This is the photo Aley took of me shortly before the needle prick.  This is my terrified/hyperventilating/they just made me chug a can of cranberry juice so I kind of have to pee face.  This was also right before I broke into manic laughter that produced tears streaming down my face.

I must say, the needle prick wasn't that awful.  It was more scary than painful.  I probably hurt Aley's hand more than my arm was hurt by the donation process. It was also a good excuse to catch up with Alehson who I don't see enough, I didn't stop my nervous chatter until the needle was safely put away.  I did feel a little woozy afterwards, but overall, the donation process went very smoothly, and (almost) painlessly. 

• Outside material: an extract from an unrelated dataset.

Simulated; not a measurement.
{"formula": "LaIr2Sn2", "space_group": "I4/mmm", "property": "optical response and colour of a metal", "method": {"name": "r²SCAN", "program": "dft", "known_error": "In our tests on 21 metals, its reflectance near 633 nm missed the measured one by 4 percentage points in the median, but by 19 to 28 in copper, TiN and AuAl₂, and in an earlier test by 38 in VN."}, "notes": ["The spectrum is that of independent particles, without local fields or spin–orbit coupling. The free electrons' damping isn't calculated, but taken as 0.1 eV. The transitions between bands are smeared by 0.1 eV, and their lifetimes, which would smooth peaks and dips, are left out.", "A reflectance is a flat surface's at normal incidence, and the colour is that of its mirror reflection in daylight. They and ε are means over polarisations. The film is free-standing and has that mean ε, and the sunlight is AM1.5G. The sphere is far smaller than the wavelength, and a value for a range is a mean over photon energy. The dip is the lowest clear local minimum from 390 to 750 nm, and its place is only rough.", "r²SCAN misplaces the f levels of La, so the transitions from or to them are unreliable.", "The lowest plasmon is taken as the first energy at which ε₁ rises through zero with an ε₂ under 2, or under 5 if that zero is sharp. The strongest peak of energy loss can lie far higher. Over 8 eV ε₁ often grazes zero, so the plasmon can be many eV wide, and another zero could have counted. Its energy hasn't been tested against measurement."], "caution": "The crystal's structure or ground state is in some doubt; see the notes after the results.", "structure": {"cell": {"a": 4.486, "c": 10.983}, "sites": [["La", "2a", 0, 0, 0], ["Ir", "4e", 0, 0, 0.386], ["Sn", "4d", 0, 0.5, 0.25]], "relaxed_in": "r²SCAN", "starting_structure": "a calculated one from the Alexandria database"}, "values": {"unscreened_plasma_energy_of_free_electrons_eV": 4.97, "least_unscreened_plasma_energy_over_polarisations_eV": 4.32, "polarisation_of_plasmon_and_onset": "across c", "lowest_plasmon_eV": 14.15, "interband_onset_eV": null, "reflectance_percent": {"450 nm": 47, "550 nm": 47, "633 nm": 43, "650 nm": 42}, "permittivity_at_633_nm": {"ε1": 5.4, "ε2": 14}, "dip_in_reflectance": {"wavelength_nm": 700, "reflectance_percent": 40}, "interband_ε2": {"0.5 eV": 51, "0.75 eV": 31, "1 eV": 22, "1.25 eV": 14, "1.5 eV": 11, "2 eV": 14, "3 eV": 12, "5 eV": 8.8}, "colour_CIELAB": {"L*": 74, "a*": -4, "b*": -1, "C*": 4}, "sunlight_absorbed_by_an_opaque_piece_percent": 45, "daylight_through_a_10_nm_film_percent": 27, "width_of_hyperbolic_range_eV": 0.0, "absorption_of_a_small_sphere_in_water_um2_per_um3": {"400 to 700 nm": 16, "700 to 1350 nm": 9.2}, "mean_interband_ε2_from_800_to_2500_nm": 24}, "ground_state": {"method": "r²SCAN", "program": "dft", "energy_above_hull_meV_per_atom": 65, "magnetic_order": "none"}, "notes_on_the_results": {"notes": ["The free electrons' plasma energy is 4.97 eV (5.3 across c and 4.3 along c). The plasmon is given for light polarised across c, where the crystal conducts best. That polarisation's ε₁ first rises through zero at 1.57 eV, but with an ε₂ of 9.6 that is too damped to count as a plasmon. The lowest zero that is sharp, or has little loss, is the plasmon at 14.15 eV.", "Up to 8 eV, the mean ε₂ of the transitions between bands has a local peak of 17 at 2.3 eV. For light polarised across c, the ε₂ of the transitions between bands is already over 1 at 0.3 eV, the lowest energy that is looked at, so no onset is given. A clear window, in which it stays under 1 just above the plasmon, is looked for only where the plasmon lies under 5 eV.", "At 633 nm, depending on the polarisation, it reflects 42% across c and 44% along c, a contrast of 2 points.", "Between 0.5 and 5 eV, a small sphere of it in water absorbs with its most prominent peak at 1.56 eV, where its cross-section for each volume is 15 μm² per μm³ and ε is −0.39 + 9.6i for the polarisation that absorbs most. By 5 eV that cross-section has risen further, to 47. The sphere's plasmon needs ε₁ near −3.5 and a small ε₂.", "From 2.48 eV to 3.40 eV, ε₁ is negative for one polarisation and positive for another, and that is the widest of several such stretches. But to count as hyperbolic it has to be larger in size than ε₂ in both, and no such range is 0.05 eV wide. Within that stretch it comes nearest at 2.68 eV, where ε is −1.5 + 14i across c and 3.1 + 14i along c.", "The remaining notes are on the crystal's structure and ground state.", "The crystal lies 65 meV per atom above another structure of this formula, one built by analogy with a form of LaIr₂Ge₂, in space group P4/nmm."]}, "run_times": {"this_property": ["r²SCAN single point with independent-particle optics (5 atoms, 512 k-points, 93 bands, k·p interpolation between the k-points): 96 s on 4 vCPUs (Intel Xeon)."]}}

So, the moral of the story is, give blood, save lives, and do things that scare you.  And, as a bonus I got an awesome sticker (see below)


Monday, January 23, 2012

#14

#14 on THE LIST is enter an eating contest...this is one of the ones on the list that I have already done.  This summer I thought it would be a really good idea to enter an eating contest Man v. Food style (for those of you who don't know Man v. Food is a tv show where this guy travels around the country doing different food challenges). I wanted to do JP's eatery challenge in Durham NH, where you need to eat 15 sliders, a large fry and a milkshake in an hour...I'm pretty convinced I could have successfully finished this challenge...although my little brother Charlie has tried and failed the slapshot challenge before...I had a strategy and everything.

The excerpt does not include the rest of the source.